When something goes wrong: Protecting your rights
- 1 When something goes wrong: Protecting your rights
- 2 The bottom line
Even the best laid plans can fail. No matter how carefully you plan and how proactive you are, it is possible that you might run into problems traveling with a disability. That’s why it’s imperative that you know what to do when something goes wrong so you can go about protecting your rights.
Airlines can refuse transportation if they determine that a would-be passenger’s presence would endanger the safety or health of other passengers, or that transporting the passenger would violate the safety rules of the FAA. This usually intersects with the rights of people with disabilities when airline personnel determine that a passenger cannot assist themselves adequately.

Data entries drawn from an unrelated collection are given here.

First-principles data

compound & space group & system & functional & remark & result & experiment \\
\hline
As2HgLa5O & #140 & - & r2SCAN meta-GGA & - & volume 28 Å³ per atom & - \\
Ti2RuO7 & P21/c & - & r2SCAN+rVV10 & - & largest atomic moment 0.97 μB; magnetisation 0.00 T; size of the spin polarisation at Fermi level 0.00 %; lead of parallel spins over the best other order -145 meV per magnetic atom & - \\
ordered MnRh2Sn0.5Ge0.5 & #123 & - & r2SCAN meta-GGA & - & magnetic moment 1.3 μB per atom & - \\
Bi2S6SnZr & #11 & - & r2SCAN+rVV10 & - & magnetic moment 0.0 μB per atom & - \\
VO(NO3)2 & I4/mcm & - & r2SCAN+U+rVV10 & - & density 2.40 g/cm³; energy above competing phases 119 meV/atom & - \\
Ag2O4RuZn & #15 & - & r2SCAN meta-GGA & the magnetic order is undecided & largest atomic moment 1.17 μB; magnetisation 0.23 T; size of the spin polarisation at Fermi level 100 %; lead of parallel spins over the best other order 2 meV per magnetic atom & - \\
SrBeO2 & P3121 & (10-10) surface & r2SCAN meta-GGA & - & surface energy 1.0 J/m² & - \\
K14(Se3)(PO4)4 & P1 & (10-1) surface & r2SCAN meta-GGA & - & surface energy 0.2 J/m² & - \\
GeSe & #31 & - & optB86b-vdW & - & calculated excess of a free layer's least direct gap over its band gap 0.16 eV; depth of a free layer's highest filled level below the vacuum's 5.39 eV; step in the vacuum level across a free layer 0.00 eV; calculated excess of a free layer's band gap over the crystal's 1.37 eV; net moment of a free layer 0 μB per nm² & - \\
AgS6Sb2Ta & #60 & - & r2SCAN+rVV10 & - & density 5.47 g/cm³; energy above competing phases 5 meV/atom; cohesive energy 4.12 eV/atom & - \\
Mg3TiO5 & P63/mmc & - & r2SCAN meta-GGA & - & calculated least direct gap 0.92 eV & - \\
Fe3Ga & Pm-3n & - & r2SCAN meta-GGA & - & density 7.99 g/cm³; cohesive energy 4.26 eV/atom; states at Fermi level 0.542 per eV per atom & - \\
SiW & #129 & (103) facet & r2SCAN meta-GGA & - & surface energy 2.8 J/m² & - \\
Ga5Ge7H41K12 & #6 & - & HSE06 hybrid DFT & - & calculated band gap 4.0 eV & - \\
O5SSr2 & #12 & - & r2SCAN meta-GGA & - & formation energy -2.5 eV per atom & - \\
Zn4CO & P1 & - & r2SCAN meta-GGA & - & volume 14 Å³ per atom & - \\
Po2V & #12 & (100) facet & r2SCAN+rVV10 & perhaps lowered by a distortion & surface energy 0.6 J/m² & - \\
K2SnTe5 & #140 & (100) facet & r2SCAN meta-GGA & - & surface energy 0.2 J/m² & - \\
Heusler Co2MnSi & - & transition: Curie & r2SCAN linear response, Monte Carlo & - & Curie temperature by linear response 1221 K & Curie temperature 985 K \\
Co2Fe11Pd3 & #221 & - & r2SCAN meta-GGA & - & formation energy 0.0 eV per atom & - \\
BiCo2Hf & #194 & - & r2SCAN+rVV10 & - & density 12.67 g/cm³; energy above competing phases 189 meV/atom; cohesive energy 4.87 eV/atom; states at Fermi level 0.40 per eV per atom & - \\
Al2AuS5Ti & #7 & - & PET-MAD, harmonic, on a structure that the potential relaxed and DFT didn't & - & lowest optical phonon at Γ (negative if imaginary) by a learned potential -26 cm⁻¹; highest phonon at Γ without the LO shift by a learned potential 564 cm⁻¹; lowest phonon among the waves that double the cell (negative if imaginary) by a learned potential -26 cm⁻¹; most imaginary phonon (negative, or 0 if there is none) by a learned potential -26 cm⁻¹; top of the phonon spectrum by a learned potential 564 cm⁻¹ & - \\
In3Ge2 & P21/m & - & r2SCAN meta-GGA & - & density 6.30 g/cm³; cohesive energy 2.98 eV/atom; states at Fermi level 0.28 per eV per atom & - \\
ZrSn2 & Cmcm & - & r2SCAN meta-GGA & - & volume 23 Å³ per atom & - \\
AlCo5Si2 & #166 & (01-15) facet & r2SCAN meta-GGA & - & work function 4.4 eV & - \\
FeSn2 & #140 & - & r2SCAN meta-GGA & - & bulk modulus 81 GPa & - \\
CoNiO3 & #70 & - & r2SCAN+U & - & density 5.49 g/cm³; energy above competing phases 113 meV/atom & - \\
BaIn2Sb2 & #166 & (10-11) facet & r2SCAN+rVV10 & - & surface energy 0.6 J/m² & - \\
As2CoPd3 & #189 & (10-12) facet, nonmagnetic calculation & r2SCAN meta-GGA & - & work function 4.7 eV & - \\
FeGa4NaO8 & #10 & - & r2SCAN+U & - & largest atomic moment 3.91 μB; magnetisation 0.00 T; lead of parallel spins over the best other order -146 meV per magnetic atom & - \\
VB2O4 & C2/c & double counting: following, bands: r2scan, kelvin: 600 & r2SCAN+DMFT at 600 K, paramagnetic & - & gap of the paramagnet by DMFT 3.5 eV; paramagnet's largest lasting local moment along one axis by DMFT 2.92 μB; largest instantaneous local moment along one axis by DMFT 2.99 μB & - \\
ordered In0.5Al0.5SiS3 & #1 & - & HSE06 hybrid DFT & - & calculated band gap 3.9 eV & - \\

Airline personnel cannot ask about your specific disability. They can, however, ask questions about your ability to perform specific tasks and functions that are directly related to air travel, such as walking through the airport, boarding, or deplaning. Having difficulty with one or all of these tasks is not enough for a carrier to refuse you the right to travel. Instead, the airline must be able to specifically point to how your presence on board would affect the safety of all of the passengers.
Unfortunately, they can deny you the ability to board, and they don’t have to give you the reason until the next day. If you think the airline is violating your rights and/or breaking the law, and you have been unable to resolve the matter after discussing it with airline personnel, it is critical that you take other steps protecting your rights.

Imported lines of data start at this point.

In5N3Sb2 [R-3m] (on the lattice of In5N3As2) was studied in r²SCAN (remark: without LO-TO splitting), where its top zone-centre optical mode equals 454 cm-1.
Within LDA, rhombohedral Sn<sub>2</sub>Si<sub>3</sub>Ge<sub>5</sub> [R3m, rhombohedral] (applied [0001]–[1-100] shear of +0.75%) is found to have an energy relative to the unstrained structure of 0.174 meV atom⁻¹ and a shearing stress (τ) of 0.326 GPa.
Within PBEsol, Zn2Al3GaO8 [R-3m] is found to have an ε(0) of 9.6.
Within SevenNet-l3i5 (machine-learned potential), trigonal BaCaAu<sub>2</sub>Ag<sub>2</sub> [P-3m1, trigonal] is found to have a C<sub>44</sub> of 9.99 GPa, a VRH Poisson's ratio of 0.368, a longitudinal wave speed c<sub>L</sub> in a polycrystal of 2.839 km s⁻¹, a S-wave velocity of the polycrystalline material of 1.298 km s⁻¹ and a Debye temperature (elastic) of 145.8 K.
Within RS-DDH, NaH [P63/mmc] is found to have a calculated bandgap of 4.72 eV.
Within HSE06, orthorhombic ZrMo<sub>3</sub>CN<sub>3</sub> [Amm2, orthorhombic] (lattice fixed to that of ZrNb<sub>3</sub>CN<sub>3</sub>) is found to have a density of electronic states g(E) within roughly 0.2 eV on either side of the Fermi level of 0.417 states/eV per atom.
cubic CaLaInSn [F-43m, cubic] was studied in r²SCAN, where its density of electronic states g(E) within roughly 0.2 eV on either side of the Fermi level equals 0.559 states/eV per atom, its ⟨v<sub>F</sub>⟩ equals 6.620 10⁵ m/s, its polarization-averaged intraband plasma energy equals 4.833 eV and its directionally averaged resistivity–mean free path product equals 14.78 10⁻¹⁶ Ω m².
Within HSE06, orthorhombic Al<sub>2</sub>TaNbSe<sub>8</sub> [Immm, orthorhombic] is found to have a density of electronic states g(E) within roughly 0.4 eV on either side of the Fermi level of 0.142 states/eV per atom.
Within HSE06, monoclinic PbCd<sub>3</sub>Se<sub>2</sub>S<sub>2</sub> [C2, monoclinic] (applied [001]–[010] shear of +4.5%) is found to have a calculated bandgap of 2.16 eV.
Within PET-MAD-S 1.6 (machine-learned potential), tetragonal PdZr<sub>2</sub> [I4/mcm, tetragonal] (remark: without LO-TO splitting) is found to have a top zone-centre optical mode of 214 cm-1.
CaPbCdO2Cl2 [Cm] was studied in MACE-MPA-0+D3(BJ) (machine-learned potential), where its bulk elastic modulus equals 45 GPa.
Pd ((110)-plane biaxial strain: +1.6%) was studied in LAK, where its density of electronic states g(E) within roughly 0.2 eV on either side of the Fermi level equals 2.326 states/eV per atom, its ⟨v<sub>F</sub>⟩ equals 2.584 10⁵ m/s, its polarization-averaged intraband plasma energy equals 6.491 eV, its directionally averaged resistivity–mean free path product equals 5.244 10⁻¹⁶ Ω m², its energy relative to the unstrained structure equals 4.125 meV atom⁻¹ and its average of the two in-plane principal stresses (tension taken as positive) equals 2.573 GPa. In experiments on unstrained Pd (Fm-3m), the plasma energy is 5.46 eV (Drude fit by eye to infrared optical constants).
triclinic Ti<sub>3</sub>PtS<sub>4</sub>Se<sub>2</sub>Te<sub>2</sub> [P1, triclinic] was studied in rVV10, where its softest optical mode frequency at q = 0 (negative if unstable) equals 49.76 cm-1.
Within PET-MAD-S 1.6 (machine-learned potential), GaAl3N3P [Cm] is found to have a bulk elastic modulus of 156 GPa.
cubic CsKS [F-43m, cubic] was studied in HSE06, where its calculated bandgap equals 2.92 eV.
Within PET-OMat-S (machine-learned potential), orthorhombic Ta<sub>2</sub>HfSi<sub>6</sub> [C222, orthorhombic] is found to have a softest optical mode frequency at q = 0 (negative if unstable) of 93.31 cm-1.
Within r²SCAN, tetragonal ZnLaSn [P4/nmm, tetragonal] is found to have a density of 6.828 g/cm³, a mean distance to the closest neighbouring atom of 2.962 Å, a unit-cell parameter a of 4.728 Å, a lattice parameter c of 7.027 Å and an average Zn-site bond length (12 nearest neighbors) of 3.120 Å.
Within r²SCAN, chalcopyrite ZnGeN<sub>2</sub> is found to have a ΔH<sub>f</sub> of -0.33 eV/atom.
Within r²SCAN, trigonal CdZn<sub>5</sub>S<sub>5</sub>Se [P3m1, trigonal] is found to have a ΔH<sub>f</sub> of -0.92 eV/atom.
Within optB88-vdW, tetragonal MgS [P4<sub>2</sub>/mnm, tetragonal] (P = 2 GPa) is found to have an average volume per atom of 23.4 Å³ per atom. Experiment gives MgS (Fm-3m) at ambient pressure a volume of 17.61 Å³/atom (diffraction).
Within HSE06, cubic K<sub>2</sub>NaP [F-43m, cubic] is found to have an average volume per atom of 27.1 Å³ per atom.
Within PBEsol, tetragonal TiPtAg [I4mm, tetragonal] (lattice fixed to that of TiNiAg) is found to have a density of electronic states g(E) within roughly 0.2 eV on either side of the Fermi level of 0.522 states/eV per atom and a ⟨v<sub>F</sub>⟩ of 3.491 10⁵ m/s.
Within rMS-RPBEl, tetragonal MgTaN<sub>2</sub> [P4/mmm, tetragonal] is found to have a calculated bandgap of 0.00 eV.
orthorhombic Ba<sub>6</sub>ZrSe<sub>5</sub>O<sub>3</sub> [Fmm2, orthorhombic] was studied in HSE06, where its conduction-band effective mass equals 0.42 mₑ.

Protecting your rights: ask to speak with the Complaints Resolution Official (CRO)
All airlines are required to have a Complaints Resolution Official (CRO). This is someone who is always available immediately to resolve disagreements. You have the right to speak to a CRO, who has authority to resolve complaints on behalf of the airline, if you feel the airline is not following the ACAA rules.
It is the job of the CRO to know the ACAA’s requirements and its implementing regulations inside and out. They are also tasked with knowing each of the airline’s disability procedures. The CRO has the authority to resolve complaints and speak for the airline, and can overrule decisions made by other personnel, with the exception of decisions based on safety considerations made by the pilot-in-command of an aircraft.
If the CRO receives a complaint before the airline takes action (or fails to take action) resulting in a violation of the ACAA, the CRO is required to take any action or direct others to take any action needed to ensure compliance. If there has already been a violation and the CRO agrees, he or she must set forth the facts in a written statement including details of what steps the airline proposes to take in response to the violation. All CROs know that these statements are an essential piece of the legal steps you as a person with disabilities must take in protecting your rights, so they will know to make their statement as detailed as possible. However, if the statement seems to lack detail, tell them to elaborate.
If the CRO finds that there was no violation of the ACAA, he or she must provide a written statement including the facts and the reasons for his or her decision. This written statement must inform the passenger about his or her right to pursue enforcement from the Department of Transportation (DOT). Ideally the statement should be provided to the passenger on the spot at the airport, but in any case it must be provided within 30 calendar days.
Protecting your rights: ask the CRO to confirm his/her decision with the pilot
Because the pilot does have the last word on safety matters, asking the CRO to confirm his or her decision with the pilot is the next step in protecting your rights. You may even force a reconsideration of the matter.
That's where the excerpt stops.